Instructions to follow =
According to the article on dolphins and shelling, in which part of Western Australia was the new scientific study carried out?

** Exercise text follows **

Dolphins pick up ‘shelling’ habit from friends
Picture: Sonja Wild / Dolphin Innovation Project.
Dolphins are like the great apes in that they learn foraging techniques not only from their mothers but from their friends – that’s the surprise finding from a new scientific study carried out in Shark Bay in Western Australia.
Indo-Pacific bottlenose dolphins have been closely studied in Shark Bay for more than 35 years, and their foraging tactic known as “shelling” was first noted in the mid-1990s.
Dolphins know that prey hides inside the large empty shells of giant sea snails, so bring the shells to the surface with their beaks. They then shake the food into their mouths – like the last crisps from a packet.
Dolphin foraging techniques are typically taught to calves by their mothers, and this “vertical social transmission” between generations, practised by most animals, had long been considered the only way they learnt. A technique typically passed on by dolphins in this way is “sponging”, the placing of sea sponges over their beaks to protect them while foraging.
But now it has emerged that the transmission of shelling is horizontal, with the dolphins learning it by imitating the behaviour of their close associates, a method previously associated only with gorillas, chimpanzees and humans.
The study was carried out by an international team of researchers led by Dr Sonja Wild, a PhD candidate at the University of Leeds and now a postdoctoral researcher at the University of Konstanz in Germany.

** End of Exercise text **
** Extracted entries follows **

First-principles data

formula & symmetry & system & functional & remark & result \\
\hline
c-Si & - & nearest-neighbor Sn_Si–H_i pair, charge +1, Cs symmetry, local vibrational mode: the highest of 2, mainly a stretch of Si-H & r²SCAN & - & proportion of the vibrational mode's kinetic energy localised on the hydrogen of the defect 0.98; vibration angle of the defect's H atom from a ⟨111⟩ direction 6 ° \\
the gas-phase reaction Mn(guan)2 → Mn(guan) + guan & - & guan: N,N'-diisopropyl-2-dimethylamidoguanidinato & a collision-limit estimate on ωB97M-V//PBE0-D3(BJ) & not checked against measurements & log10 of the upper limit to the high-pressure-limit rate constant (s⁻¹) at 200 °C -22.5; log10 of the upper limit to the high-pressure-limit rate constant (s⁻¹) at 300 °C -14.8; log10 of the upper limit to the high-pressure-limit rate constant (s⁻¹) at 400 °C -9.3 \\
β-Si3N4 & No. 176 & nearest-neighbor P_Si–P_Si pair, charge +1, spin 1/2, about C1 symmetry, nucleus: Si with 4 N at 1.72 to 1.76 Å, 3.02 Å from the atom with the most spin & r2SCAN on HSE06 geometries & this charge is never the stable one & ∫(ρ↑ − ρ↓) dV over the atom's Voronoi cell 0.008 electrons \\
bilayer of WSSe (S-W-Se from the bottom) on MoSe2 in AbA AbA stacking & - & site order bottom to top, uppercase = anion, coherently strained layers & optB86b-vdW & not checked against measurements & potential step (top vacuum minus bottom vacuum) 682.3 mV \\
SiF3(NH2) + H2O reaction yielding NH3 + SiF3(OH) in water & - & undissociated species, c = 1 mol/L, pure H2O as implicit solvent only & DLPNO-CCSD(T)/CBS//B3LYP-D4 plus ωB97M-V/SMD solvation & checked against only a few measurements & Gibbs free energy of reaction at 25 °C -33.2 kJ/mol \\
the reaction N2H4* → NH2NH* + H* on Ir(111) precovered with 1.2 (MeCp) per nm² & - & 1.61 nm² cell & r2SCAN+rVV10//rev-vdW-DF2 & the same calculation in rev-vdW-DF2 missed its lab check on clean surfaces' barriers; any barrier to entering the layer is left out & energy of the activated complex relative to the reactant in the gas phase -0.93 eV \\
W3Ni2N & P4132 & r2SCAN structure & LAK + Boltzmann transport with a constant mean free path & the same calculation in r2SCAN missed its lab check & normal Hall coefficient at 295 K (low field, negative for n-type conduction) 3.23 ×10⁻¹⁰ m³/C \\
adsorbate-free W(110) & - & C atom (in CH3; bonded to 3 H, and to 3 W of the surface) of the adsorbed product of the step AlMe3 → AlMe2* + Me*, coverage 0.88 × 10¹⁴ cm⁻² & r2SCAN ΔSCF on r2SCAN+rVV10 geometries & not checked against measurements; the product may have lower forms & C 1s CLS (reference: C bonded to 3 H and Al in TMAl gas, WF of the adsorbate-free surface added) -0.02 eV; initial-state part of the C 1s shift (relative to C bonded to 3 H and Al in gaseous AlMe3, after adding the adsorbate-free surface's work function) 3.20 eV; final-state (screening) part of the C 1s shift (relative to C bonded to 3 H and Al in gaseous AlMe3, after adding the adsorbate-free surface's work function) -3.22 eV \\
V2N & No. 162 & Al_V & PBEsol on r2SCAN geometries & not checked against measurements & E_sol(Al), μ_Al = E_bulk(Al), μ_V = E_bulk(V) 1.28 eV \\
C-type (bixbyite) Y2O3(111) without adsorbates & - & O atom (in ClMoO2; bonded to Mo, and to Y of the surface) of reacted MoO2Cl2 (split into ClMoO2 (on O and Y) and Cl (on Y)), coverage 0.52 × 10¹⁴ cm⁻² & PBEsol ΔSCF on r2SCAN+rVV10 geometries & its lab check passed, but had no case like this; other products may be lower; less sure, as electrons probably drifted into a level that the hole pulls down & O 1s XPS peak position on a binding-energy scale zeroed at the adsorbate-free surface's vacuum level and calibrated with one measured line 534.98 eV; O 1s BE shift from the substrate signal 0.93 eV \\
splitting of the Si–O bond of Si(OH)3-OB(OH)2 (a molecular model of borosilicate glass) on reaction with HF in water & - & 3 additional explicit water molecules, 1 M etchant, associative mechanism & r2SCAN-D4/SMD//B3LYP-D4 & this method missed its lab check & ΔG of the reactant complex vs. separated reactants (25 °C) 5.5 kJ/mol; free energy of the Si–F bond-forming transition state TS1 relative to the isolated reactants at 25 °C 53.9 kJ/mol; Gibbs free energy of the first intermediate (adduct) relative to the separated reactants at 25 °C 20.6 kJ/mol; G(INT2, adduct) − G(separated reactants) at 25 °C 26.5 kJ/mol; relative free energy of the product complex (PC) at 25 °C, with the sum of the isolated reactants set to zero -8.6 kJ/mol \\
BaMo3Se3 & No. 176 & r2SCAN-relaxed structure & LAK + Boltzmann transport with a constant mean free path & not checked against measurements & orbital MR (B ⊥ I, Bλ = 100 T nm, three-axis average) 2.1 %; orbital MR (B ⊥ I, Bλ = 1000 T nm, three-axis average) 75 %; orbital contribution to the longitudinal magnetoresistance at Bλ = 100 T nm, averaged over x, y and z 0.84 %; orbital contribution to the longitudinal magnetoresistance at Bλ = 1000 T nm, averaged over x, y and z 24 % \\
RuO(dmpd) adsorbed on Ru(10-15) & - & dmpd: 2,4-dimethylpentadienyl & RPBE//rev-vdW-DF2 & the same calculation in rev-vdW-DF2 missed its lab check & ΔE_form (ref. Ru(s), CH4(g), H2O(g), H2(g)) 6.58 eV \\
polar orthorhombic Hf0.5Zr0.5O2 (No. 29) with 9.38% of the anions replaced by N and 4.69% of the O sites vacant to balance charge & - & no applied stress, one SQS realization with cell contents Hf16Zr16O55N6 & LDA & not checked against measurements; the polar phase is strongly distorted; a more distorted form of the stress-free polar phase is lower & average high-frequency dielectric constant ε_∞ 5.64 \\
SiC & No. 186 & slip by 1/3[2-1-10] on the (0001) plane, 4H polytype, shuffle set, free-electron concentration 2×10²⁰ cm⁻³ & HSE06 on r2SCAN geometries & not checked against measurements & γ_usf, relaxed parallel as well as perpendicular to the slip plane 3989 mJ/m² \\
α-cristobalite SiO2(101) with 4.9 Q³ silanols/nm² & - & O atom (in C3H9OSi; bonded to C and Si; accepting an H bond from O) of the adsorbed product of the step O-SiMe3* + H2O2 → O-SiMe2(OMe)* + H2O (earlier: SiMe3(NMe2) binds at O-H and loses NMe2 as HNMe2), coverage 0.61 × 10¹⁴ cm⁻² & PBEsol ΔSCF on r2SCAN+rVV10 geometries & its lab check passed, but had no case like this; the product may have lower forms & O 1s XPS peak position on a binding-energy scale zeroed at the adsorbate-free surface's vacuum level and calibrated with one measured line 538.28 eV; O 1s BE shift from the substrate signal 0.34 eV \\
SiH4* + I* → SiH3* + HI* on the Si-terminated TiSi(210) surface (b < c < a) & - & - & optB88-vdW//rev-vdW-DF2 & not checked against measurements & reaction energy E_rxn, non-interacting separate adsorbates 1.13 eV \\
amorphous multicomponent oxide with In, Ga and Zn cations in a mole ratio of 4:1:1 & - & O atom (bonded to 2 In and 1 Zn at 1.89 to 2.14 Å), sample 4, generated by quenching, no defect introduced & r²SCAN & such values missed their lab check; a learned potential made the glass & C_Q (e²qQ/h) of ¹⁷O 4.13 MHz; quadrupolar asymmetry 0.28 \\
gas-phase reaction Co(MeCp)(CO)2 + NH3 → Co(NH2)(CO)2 + MeCpH & - & - & ωB97M-V//PBE0-D3(BJ) & not checked against measurements; unsure, as CCSD(T) disagrees; a ground state's spin is unsure & molar enthalpy of reaction, Δ_rH_m, at 298 K 172.3 kJ/mol; G(products) − G(reactants) at 298 K and 1 bar 151 kJ/mol; G(products) − G(reactants) at 500 K and 1 bar 136 kJ/mol; G(products) − G(reactants) at 700 K and 1 bar 120 kJ/mol \\
the gas-phase dissociative electron attachment e⁻ + GeMe2Br2 → GeMeBr2⁻ + CH3 & - & - & ωB97M-V//ωB97X-D3(BJ) & not checked against measurements & reaction threshold energy from thermochemistry at 0 K 0.28 eV \\
a-In-Ga-O (cation ratio In:Ga = 1:1) & - & H atom (neighbours Ga at 1.62 Å (which has 3 O), In at 2.01 Å (5 O); nearest O at 2.65 and 2.71 Å) at an O vacancy holding one H (charge +1; as H on metal; the missing O was bonded to 1 In and 2 Ga; nearest metals Ga at 1.7 Å, In at 2.2 Å, Ga at 2.8 Å, In at 3.4 Å and Ga at 3.6 Å) & HSE06 on r2SCAN geometries & such values missed their lab check, which had only other elements; a learned potential made the glass; includes a lasting rearrangement of the glass & electric quadrupole coupling constant C_Q of the ²H nucleus 0.083 MHz; quadrupolar asymmetry 0.18 \\
reactant complex of the gas-phase oxygen transfer MoO3 + CO → MoO2 + CO2 & - & S = 0 & PW6B95-D3(BJ)//ωB97X-D3(BJ) & not checked against measurements & H_rel (298 K, separated reactants as zero) -121.5 kJ/mol \\
CuAu-type InGaAs2 & - & nearest-neighbor V_As–V_In pair, ordered alloy, ground-state structure in each charge state & HSE06 & not checked against measurements & V_rel (q = 0) -5.8 Å3; dE_f/dε for biaxial strain in the (001) plane, tension positive, q = 0 39 meV/%; lower limit over orientations of the formation energy vs. tensile strain slope, [100] uniaxial stress in the tetragonal setting, charge 0 -19 meV/%; max ∂E_form/∂ε for uniaxial stress along tetragonal [100], tension positive, maximum taken over orientations, charge state q = 0 58 meV/% \\
monoclinic (P21/c) ZrO2 with Ge on 6.25% of the cation sites & - & clamped to the polar phase's (001) plane at -1% biaxial strain, in its own lowest orientation, one quasi-random Zr30Ge2O64 cell & HSE06 on r2SCAN+rVV10 geometries & not checked against measurements & total energy relative to the ferroelectric orthorhombic (Pca2_1) film -39.0 meV per formula unit \\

** End of Extracted entries **

Answer section =
Shark Bay